> **TASK STATEMENT**: From the entries below, retype only the lines from the one with "V -4.954 2.9 6.782" through the one with "Relaxed structures: Ti7Ni6", exactly as written.

> **EXERCISE MATERIAL**:

Relaxed structures: ZnCO3

Biaxial strain was applied to ZnCO3 in the (0001) plane. Positive strain is tensile. The atoms and the rest of the lattice relaxed, so that the only stress is the imposed one.

ZnCO3 (R-3c), +0.75% biaxial strain in the (0001) plane, relaxed in PBEsol (VASP):
{"group": "R-3c", "cell": {"a": 4.7, "c": 14.765}, "sites": [["C", "6a", 0, 0, 0.25], ["O", "18e", 0, 0.2755, 0.75], ["Zn", "6b", 0, 0, 0]]}

ZnCO3 (R-3c), +1.5% biaxial strain in the (0001) plane, relaxed in PBEsol (VASP):
{"group": "R-3c", "cell": {"a": 4.735, "c": 14.653}, "sites": [["C", "6a", 0, 0, 0.25], ["O", "18e", 0, 0.2737, 0.25], ["Zn", "6b", 0, 0, 0]]}

ZnCO3 (R-3c), +2.25% biaxial strain in the (0001) plane, relaxed in PBEsol (VASP):
{"group": "R-3c", "cell": {"a": 4.77, "c": 14.547}, "sites": [["C", "6a", 0, 0, 0.25], ["O", "18e", 0, 0.272, 0.75], ["Zn", "6b", 0, 0, 0]]}

ZnCO3 (R-3c), +2.25% biaxial strain in the (0001) plane, other dimensions held, relaxed in PBEsol (VASP):
{"group": "R-3c", "cell": {"a": 4.77, "c": 14.88}, "sites": [["C", "6a", 0, 0, 0.25], ["O", "18e", 0, 0.2723, 0.75], ["Zn", "6b", 0, 0, 0]]}

Relaxed structures: Im-3m V(110) on P-6m2 WC(10-10)

4 cells of V(110) on 3 of WC(10-10), with [001] along [1-210]; the film is strained by +0.9% and −2.5% in the plane and +0.9% along its normal. The learned potential PET-MAD placed the film on the substrate, for up to three pairs of terminations. DFT then relaxed up to 6 Å on each side of the interface, with the rest of the substrate held and the rest of the film rigid, and the same atoms of each slab alone.

The interface (C15V24W15), relaxed in r2SCAN+rVV10:
54
Lattice="0 2.9049 0 -8.4986 0 0 0 0 36" pbc="T T F"
W -5.668 2.905 6.518
W -2.835 2.905 6.518
W -0.002 2.905 6.518
C -7.086 1.452 7.244
C -4.253 1.452 7.244
C -1.42 1.452 7.244
W -5.667 1.453 8.949
W -2.834 1.453 8.949
W -0.002 1.453 8.949
C -7.087 0 9.805
C -4.254 0 9.805
C -1.421 0 9.805
W -5.666 0 11.479
W -2.833 0 11.479
W 0 0 11.479
C -7.082 1.453 12.318
C -4.249 1.453 12.318
C -1.416 1.453 12.318
W -5.656 1.452 13.979
W -2.833 1.452 14.028
W -0.01 1.452 13.979
C -7.082 2.905 14.746
C -4.233 2.905 14.865
C -1.432 2.904 14.865
W -8.484 2.904 16.47
W -5.68 2.904 16.47
W -2.833 2.904 16.62
C -7.082 1.452 16.997
C -4.3 1.451 17.477
C -1.365 1.451 17.477
V -7.082 1.452 18.865
V -4.813 2.903 19.028
V -0.852 2.904 19.028
V -2.833 1.451 19.064
V -7.081 2.903 21.122
V -4.981 1.45 21.161
V -0.684 1.45 21.161
V -2.832 2.903 21.233
V -7.081 1.449 23.233
V -2.832 1.45 23.242
V -4.966 2.902 23.233
V -0.697 2.902 23.233
V -4.956 1.447 25.342
V -0.706 1.447 25.342
V -7.08 2.9 25.342
V -2.831 2.9 25.342
V -7.079 1.442 27.487
V -2.83 1.442 27.487
V -4.954 2.894 27.487
V -0.705 2.894 27.487
V -4.952 1.44 29.478
V -0.703 1.44 29.478
V -7.077 2.892 29.478
V -2.828 2.892 29.478

The strained slab of Im-3m V(110) alone (V24), relaxed in r2SCAN+rVV10:
24
Lattice="0 2.9049 0 -8.4986 0 0 0 0 24" pbc="T T F"
V -7.078 1.448 6.782
V -2.829 1.448 6.782
V -4.954 2.9 6.782
V -0.704 2.9 6.782
V -4.954 1.449 8.803
V -0.705 1.449 8.803
V -7.079 2.901 8.803
V -2.829 2.901 8.803
V -7.078 1.45 10.881
V -2.829 1.45 10.881
V -4.954 2.902 10.881
V -0.704 2.902 10.881
V -4.953 1.448 13.052
V -0.704 1.448 13.052
V -7.078 2.901 13.052
V -2.828 2.901 13.052
V -7.076 1.443 15.196
V -2.827 1.443 15.196
V -4.952 2.895 15.196
V -0.702 2.895 15.196
V -4.949 1.441 17.187
V -0.7 1.441 17.187
V -7.074 2.893 17.187
V -2.825 2.893 17.187

Relaxed structures from a DFT study of gaseous HF; name: hydrogen fluoride

They can include metastable forms and fragments. An ion may have rearranged or come apart. Learned potentials proposed many of the starting structures.

The cation of FH (1 F and 1 H atoms, charge +1, doublet), relaxed in ωB97X-D3(BJ):
2
pbc="F F F"
F 0.502 0.052 -0.031
H -0.502 -0.052 0.031

Relaxed structures: Ti7Ni6

In Ti7Ni6, every Ti atom was replaced by Zr or Hf. Each began in the structure of Ti7Ni6, and the atoms and the lattice relaxed within its symmetry.

Ti7Ni6 (R-3m), relaxed in optPBE-vdW (VASP):
{"group": "R-3m", "cell": {"a": 4.884, "c": 26.048}, "sites": [["Ni", "18h", 0.005, 0.5025, 0.4113], ["Ti", "3a", 0, 0, 0], ["Ti", "6c", 0, 0, 0.1665], ["Ti", "6c", 0, 0, 0.3443], ["Ti", "6c", 0, 0, 0.4507]]}

Zr7Ni6 (R-3m), relaxed in PBEsol (our DFT code):
{"group": "R-3m", "cell": {"a": 5.119, "c": 27.455}, "sites": [["Ni", "18h", 0.0054, 0.5027, 0.4124], ["Zr", "3a", 0, 0, 0], ["Zr", "6c", 0, 0, 0.1664], ["Zr", "6c", 0, 0, 0.3383], ["Zr", "6c", 0, 0, 0.4465]]}

Zr7Ni6 (R-3m), relaxed in optPBE-vdW (VASP):
{"group": "R-3m", "cell": {"a": 5.211, "c": 27.858}, "sites": [["Ni", "18h", 0.005, 0.5025, 0.4126], ["Zr", "3a", 0, 0, 0], ["Zr", "6c", 0, 0, 0.1665], ["Zr", "6c", 0, 0, 0.3373], ["Zr", "6c", 0, 0, 0.4467]]}

Zr7Ni6 (R-3m), relaxed in HSE06 (our DFT code):
{"group": "R-3m", "cell": {"a": 5.175, "c": 27.703}, "sites": [["Ni", "18h", 0.0019, 0.501, 0.4124], ["Zr", "3a", 0, 0, 0], ["Zr", "6c", 0, 0, 0.1666], ["Zr", "6c", 0, 0, 0.3335], ["Zr", "6c", 0, 0, 0.4457]]}

Hf7Ni6 (R-3m), relaxed in PBEsol (our DFT code):
{"group": "R-3m", "cell": {"a": 5.067, "c": 27.379}, "sites": [["Hf", "3a", 0, 0, 0], ["Hf", "6c", 0, 0, 0.1664], ["Hf", "6c", 0, 0, 0.3392], ["Hf", "6c", 0, 0, 0.4477], ["Ni", "18h", 0.0055, 0.5028, 0.4117]]}

Hf7Ni6 (R-3m), relaxed in optPBE-vdW (VASP):
{"group": "R-3m", "cell": {"a": 5.153, "c": 27.723}, "sites": [["Hf", "3a", 0, 0, 0], ["Hf", "6c", 0, 0, 0.1664], ["Hf", "6c", 0, 0, 0.3377], ["Hf", "6c", 0, 0, 0.4476], ["Ni", "18h", 0.0048, 0.5024, 0.412]]}

Hf7Ni6 (R-3m), relaxed in HSE06 (our DFT code):
{"group": "R-3m", "cell": {"a": 5.146, "c": 27.582}, "sites": [["Hf", "3a", 0, 0, 0], ["Hf", "6c", 0, 0, 0.1662], ["Hf", "6c", 0, 0, 0.3336], ["Hf", "6c", 0, 0, 0.4466], ["Ni", "18h", 0.0022, 0.5011, 0.4116]]}

Hf7Ni6 (R-3m), held on the lattice of Ti7Ni6, relaxed in r2SCAN (our DFT code):
{"group": "R-3m", "cell": {"a": 4.836, "c": 25.918}, "sites": [["Hf", "3a", 0, 0, 0], ["Hf", "6c", 0, 0, 0.1661], ["Hf", "6c", 0, 0, 0.3447], ["Hf", "6c", 0, 0, 0.4488], ["Ni", "18h", 0.0076, 0.5038, 0.4111]]}

Hf7Ni6 (R-3m), held on the lattice of Ti7Ni6, relaxed in PBEsol (our DFT code):
{"group": "R-3m", "cell": {"a": 4.81, "c": 25.69}, "sites": [["Hf", "3a", 0, 0, 0], ["Hf", "6c", 0, 0, 0.1662], ["Hf", "6c", 0, 0, 0.3445], ["Hf", "6c", 0, 0, 0.4489], ["Ni", "18h", 0.0072, 0.5036, 0.4114]]}

Hf7Ni6 (R-3m), held on the lattice of Ti7Ni6, relaxed in optPBE-vdW (VASP):
{"group": "R-3m", "cell": {"a": 4.883, "c": 26.055}, "sites": [["Hf", "3a", 0, 0, 0], ["Hf", "6c", 0, 0, 0.1663], ["Hf", "6c", 0, 0, 0.3434], ["Hf", "6c", 0, 0, 0.4487], ["Ni", "18h", 0.0069, 0.5034, 0.4116]]}

Hf7Ni6 (R-3m), held on the lattice of Ti7Ni6, relaxed in HSE06 (our DFT code):
{"group": "R-3m", "cell": {"a": 4.833, "c": 25.86}, "sites": [["Hf", "3a", 0, 0, 0], ["Hf", "6c", 0, 0, 0.1664], ["Hf", "6c", 0, 0, 0.3437], ["Hf", "6c", 0, 0, 0.4484], ["Ni", "18h", 0.0069, 0.5035, 0.4112]]}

> **EXERCISE SOLUTION**:
V -4.954 2.9 6.782
V -0.704 2.9 6.782
V -4.954 1.449 8.803
V -0.705 1.449 8.803
V -7.079 2.901 8.803
V -2.829 2.901 8.803
V -7.078 1.45 10.881
V -2.829 1.45 10.881
V -4.954 2.902 10.881
V -0.704 2.902 10.881
V -4.953 1.448 13.052
V -0.704 1.448 13.052
V -7.078 2.901 13.052
V -2.828 2.901 13.052
V -7.076 1.443 15.196
V -2.827 1.443 15.196
V -4.952 2.895 15.196
V -0.702 2.895 15.196
V -4.949 1.441 17.187
V -0.7 1.441 17.187
V -7.074 2.893 17.187
V -2.825 2.893 17.187

Relaxed structures from a DFT study of gaseous HF; name: hydrogen fluoride

They can include metastable forms and fragments. An ion may have rearranged or come apart. Learned potentials proposed many of the starting structures.

The cation of FH (1 F and 1 H atoms, charge +1, doublet), relaxed in ωB97X-D3(BJ):
2
pbc="F F F"
F 0.502 0.052 -0.031
H -0.502 -0.052 0.031

Relaxed structures: Ti7Ni6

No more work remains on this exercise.